▶ _Action item_
In the data below, find the line containing "splitting | 244 | - |", then set down that line and every later line up to and including the line containing "splitting | 212 | - |", exactly.

▶ _Input data_
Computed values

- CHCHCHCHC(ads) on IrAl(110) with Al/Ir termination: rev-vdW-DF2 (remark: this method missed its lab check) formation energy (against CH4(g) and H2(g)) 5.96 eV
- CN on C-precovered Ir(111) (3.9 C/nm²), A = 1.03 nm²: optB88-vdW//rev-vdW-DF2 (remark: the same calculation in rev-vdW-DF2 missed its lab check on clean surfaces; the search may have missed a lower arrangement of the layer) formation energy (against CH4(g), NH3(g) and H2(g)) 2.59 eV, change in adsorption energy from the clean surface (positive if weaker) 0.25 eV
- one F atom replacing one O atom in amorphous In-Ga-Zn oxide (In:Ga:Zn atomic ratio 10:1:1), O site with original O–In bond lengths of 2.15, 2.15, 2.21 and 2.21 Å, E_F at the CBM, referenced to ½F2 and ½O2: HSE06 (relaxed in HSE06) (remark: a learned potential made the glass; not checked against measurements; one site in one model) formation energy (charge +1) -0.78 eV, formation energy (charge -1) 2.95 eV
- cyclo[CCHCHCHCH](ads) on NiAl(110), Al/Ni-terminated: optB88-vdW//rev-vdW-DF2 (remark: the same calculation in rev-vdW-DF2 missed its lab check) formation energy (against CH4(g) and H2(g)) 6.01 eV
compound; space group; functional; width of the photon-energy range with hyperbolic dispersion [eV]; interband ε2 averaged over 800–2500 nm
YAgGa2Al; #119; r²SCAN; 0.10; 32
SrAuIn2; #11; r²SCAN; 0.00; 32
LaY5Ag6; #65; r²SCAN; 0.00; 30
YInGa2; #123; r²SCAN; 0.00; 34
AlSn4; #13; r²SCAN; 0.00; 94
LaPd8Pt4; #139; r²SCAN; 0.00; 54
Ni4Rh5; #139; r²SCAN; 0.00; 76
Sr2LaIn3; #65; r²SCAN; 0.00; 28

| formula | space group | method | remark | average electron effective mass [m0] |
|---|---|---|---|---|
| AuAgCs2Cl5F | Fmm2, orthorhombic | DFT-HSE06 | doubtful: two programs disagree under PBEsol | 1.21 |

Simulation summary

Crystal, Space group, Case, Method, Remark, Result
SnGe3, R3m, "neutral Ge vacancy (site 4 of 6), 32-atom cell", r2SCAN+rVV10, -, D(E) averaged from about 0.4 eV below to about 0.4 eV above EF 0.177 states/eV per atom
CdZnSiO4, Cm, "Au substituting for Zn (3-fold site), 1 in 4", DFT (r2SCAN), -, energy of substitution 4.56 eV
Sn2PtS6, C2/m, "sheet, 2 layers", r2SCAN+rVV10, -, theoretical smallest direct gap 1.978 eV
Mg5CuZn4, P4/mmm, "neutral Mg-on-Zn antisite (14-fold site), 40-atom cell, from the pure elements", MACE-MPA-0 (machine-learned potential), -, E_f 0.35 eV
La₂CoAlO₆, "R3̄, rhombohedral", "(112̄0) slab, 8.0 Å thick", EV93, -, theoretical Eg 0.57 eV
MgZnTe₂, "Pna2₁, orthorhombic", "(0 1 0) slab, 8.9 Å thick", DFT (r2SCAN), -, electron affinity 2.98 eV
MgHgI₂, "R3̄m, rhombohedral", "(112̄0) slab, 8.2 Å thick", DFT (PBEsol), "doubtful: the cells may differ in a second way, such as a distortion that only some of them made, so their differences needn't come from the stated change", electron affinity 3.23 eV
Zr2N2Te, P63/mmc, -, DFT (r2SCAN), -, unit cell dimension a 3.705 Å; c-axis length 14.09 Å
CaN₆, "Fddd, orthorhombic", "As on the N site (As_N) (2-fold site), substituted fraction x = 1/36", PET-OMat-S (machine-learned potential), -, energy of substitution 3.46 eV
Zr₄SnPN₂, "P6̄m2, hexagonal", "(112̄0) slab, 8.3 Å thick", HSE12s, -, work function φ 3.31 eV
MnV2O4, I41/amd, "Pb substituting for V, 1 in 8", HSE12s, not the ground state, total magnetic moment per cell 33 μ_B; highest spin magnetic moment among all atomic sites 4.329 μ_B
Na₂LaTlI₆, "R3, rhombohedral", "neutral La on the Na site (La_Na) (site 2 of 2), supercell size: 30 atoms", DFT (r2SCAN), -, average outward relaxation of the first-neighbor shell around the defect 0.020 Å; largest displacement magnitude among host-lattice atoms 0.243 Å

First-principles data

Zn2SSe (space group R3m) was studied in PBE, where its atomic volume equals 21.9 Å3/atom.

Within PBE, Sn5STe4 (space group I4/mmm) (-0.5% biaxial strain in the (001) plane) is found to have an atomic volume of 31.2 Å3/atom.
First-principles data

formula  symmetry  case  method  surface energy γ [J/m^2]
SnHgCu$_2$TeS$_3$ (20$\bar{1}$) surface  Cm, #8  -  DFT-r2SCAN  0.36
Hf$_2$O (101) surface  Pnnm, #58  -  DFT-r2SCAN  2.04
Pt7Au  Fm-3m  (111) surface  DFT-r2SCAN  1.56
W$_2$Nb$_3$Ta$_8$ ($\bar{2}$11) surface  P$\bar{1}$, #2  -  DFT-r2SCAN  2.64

...

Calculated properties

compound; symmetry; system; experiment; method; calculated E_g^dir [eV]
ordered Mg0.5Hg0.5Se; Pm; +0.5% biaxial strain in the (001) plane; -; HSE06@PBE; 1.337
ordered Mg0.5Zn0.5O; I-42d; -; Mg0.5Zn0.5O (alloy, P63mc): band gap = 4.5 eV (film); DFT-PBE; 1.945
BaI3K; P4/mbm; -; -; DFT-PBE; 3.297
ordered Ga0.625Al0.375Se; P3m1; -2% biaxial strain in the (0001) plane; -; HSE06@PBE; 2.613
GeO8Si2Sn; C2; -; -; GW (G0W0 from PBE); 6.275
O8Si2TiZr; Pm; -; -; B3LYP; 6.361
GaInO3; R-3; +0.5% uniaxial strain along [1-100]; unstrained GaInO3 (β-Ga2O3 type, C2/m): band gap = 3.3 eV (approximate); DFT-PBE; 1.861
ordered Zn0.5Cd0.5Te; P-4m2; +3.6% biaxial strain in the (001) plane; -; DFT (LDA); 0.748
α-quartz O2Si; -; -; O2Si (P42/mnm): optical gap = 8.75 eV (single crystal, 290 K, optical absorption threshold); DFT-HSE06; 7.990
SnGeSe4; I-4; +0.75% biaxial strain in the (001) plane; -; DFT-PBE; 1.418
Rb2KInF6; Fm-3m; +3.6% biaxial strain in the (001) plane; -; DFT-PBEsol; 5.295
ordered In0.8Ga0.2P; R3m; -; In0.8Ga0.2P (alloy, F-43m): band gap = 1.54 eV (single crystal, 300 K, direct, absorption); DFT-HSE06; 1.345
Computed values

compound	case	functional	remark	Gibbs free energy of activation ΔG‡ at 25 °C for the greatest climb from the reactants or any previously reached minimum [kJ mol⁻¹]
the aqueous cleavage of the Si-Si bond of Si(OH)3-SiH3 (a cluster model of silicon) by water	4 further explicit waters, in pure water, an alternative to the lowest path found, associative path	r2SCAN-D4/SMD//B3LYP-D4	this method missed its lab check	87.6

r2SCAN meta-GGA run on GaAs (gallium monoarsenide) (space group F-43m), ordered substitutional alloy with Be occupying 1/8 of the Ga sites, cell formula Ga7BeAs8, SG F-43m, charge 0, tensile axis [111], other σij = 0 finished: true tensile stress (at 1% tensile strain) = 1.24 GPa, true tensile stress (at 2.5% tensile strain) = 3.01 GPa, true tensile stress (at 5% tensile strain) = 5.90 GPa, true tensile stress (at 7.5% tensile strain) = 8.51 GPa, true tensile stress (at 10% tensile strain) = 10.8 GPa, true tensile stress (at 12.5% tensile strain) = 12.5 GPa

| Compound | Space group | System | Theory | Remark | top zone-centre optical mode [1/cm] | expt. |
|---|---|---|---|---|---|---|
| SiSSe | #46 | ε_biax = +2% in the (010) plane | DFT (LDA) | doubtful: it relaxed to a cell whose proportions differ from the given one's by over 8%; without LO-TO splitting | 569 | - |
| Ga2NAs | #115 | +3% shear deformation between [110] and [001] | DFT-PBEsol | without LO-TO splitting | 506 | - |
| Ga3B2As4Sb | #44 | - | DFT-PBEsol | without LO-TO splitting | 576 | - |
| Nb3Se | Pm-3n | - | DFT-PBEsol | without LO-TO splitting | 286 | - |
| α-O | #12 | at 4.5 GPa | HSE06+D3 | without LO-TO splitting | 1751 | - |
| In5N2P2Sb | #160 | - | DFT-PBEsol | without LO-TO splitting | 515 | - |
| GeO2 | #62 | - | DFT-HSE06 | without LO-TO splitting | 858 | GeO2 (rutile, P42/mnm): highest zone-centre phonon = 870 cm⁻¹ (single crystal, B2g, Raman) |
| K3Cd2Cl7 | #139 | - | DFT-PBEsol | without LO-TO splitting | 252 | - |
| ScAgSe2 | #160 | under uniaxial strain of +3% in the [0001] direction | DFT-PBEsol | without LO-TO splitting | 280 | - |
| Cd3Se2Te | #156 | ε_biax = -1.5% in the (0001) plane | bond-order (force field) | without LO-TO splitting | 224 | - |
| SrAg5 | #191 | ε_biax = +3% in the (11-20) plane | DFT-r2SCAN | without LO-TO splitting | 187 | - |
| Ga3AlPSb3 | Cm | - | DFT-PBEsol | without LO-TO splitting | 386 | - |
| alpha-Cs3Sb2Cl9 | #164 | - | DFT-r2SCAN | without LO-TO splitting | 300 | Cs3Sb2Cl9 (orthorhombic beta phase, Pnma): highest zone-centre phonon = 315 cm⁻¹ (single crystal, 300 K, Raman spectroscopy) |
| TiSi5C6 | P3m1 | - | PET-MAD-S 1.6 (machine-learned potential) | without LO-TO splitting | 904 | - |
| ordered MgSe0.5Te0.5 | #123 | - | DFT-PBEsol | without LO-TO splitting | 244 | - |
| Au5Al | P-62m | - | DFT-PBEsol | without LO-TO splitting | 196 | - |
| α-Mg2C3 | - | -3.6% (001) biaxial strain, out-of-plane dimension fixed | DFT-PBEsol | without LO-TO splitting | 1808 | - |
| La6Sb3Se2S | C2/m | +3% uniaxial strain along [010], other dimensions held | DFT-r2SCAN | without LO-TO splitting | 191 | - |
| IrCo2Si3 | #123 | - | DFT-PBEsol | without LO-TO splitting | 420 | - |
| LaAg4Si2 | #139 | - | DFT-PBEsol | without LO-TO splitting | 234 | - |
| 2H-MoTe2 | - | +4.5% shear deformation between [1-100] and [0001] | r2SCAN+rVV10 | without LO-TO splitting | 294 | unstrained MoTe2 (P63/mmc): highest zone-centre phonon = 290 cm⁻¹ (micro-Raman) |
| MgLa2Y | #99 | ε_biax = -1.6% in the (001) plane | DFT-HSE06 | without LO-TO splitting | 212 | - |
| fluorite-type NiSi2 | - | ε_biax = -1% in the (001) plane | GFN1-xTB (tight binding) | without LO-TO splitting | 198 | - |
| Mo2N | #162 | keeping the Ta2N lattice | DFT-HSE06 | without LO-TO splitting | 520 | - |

▶ _Result_
| ordered MgSe0.5Te0.5 | #123 | - | DFT-PBEsol | without LO-TO splitting | 244 | - |
| Au5Al | P-62m | - | DFT-PBEsol | without LO-TO splitting | 196 | - |
| α-Mg2C3 | - | -3.6% (001) biaxial strain, out-of-plane dimension fixed | DFT-PBEsol | without LO-TO splitting | 1808 | - |
| La6Sb3Se2S | C2/m | +3% uniaxial strain along [010], other dimensions held | DFT-r2SCAN | without LO-TO splitting | 191 | - |
| IrCo2Si3 | #123 | - | DFT-PBEsol | without LO-TO splitting | 420 | - |
| LaAg4Si2 | #139 | - | DFT-PBEsol | without LO-TO splitting | 234 | - |
| 2H-MoTe2 | - | +4.5% shear deformation between [1-100] and [0001] | r2SCAN+rVV10 | without LO-TO splitting | 294 | unstrained MoTe2 (P63/mmc): highest zone-centre phonon = 290 cm⁻¹ (micro-Raman) |
| MgLa2Y | #99 | ε_biax = -1.6% in the (001) plane | DFT-HSE06 | without LO-TO splitting | 212 | - |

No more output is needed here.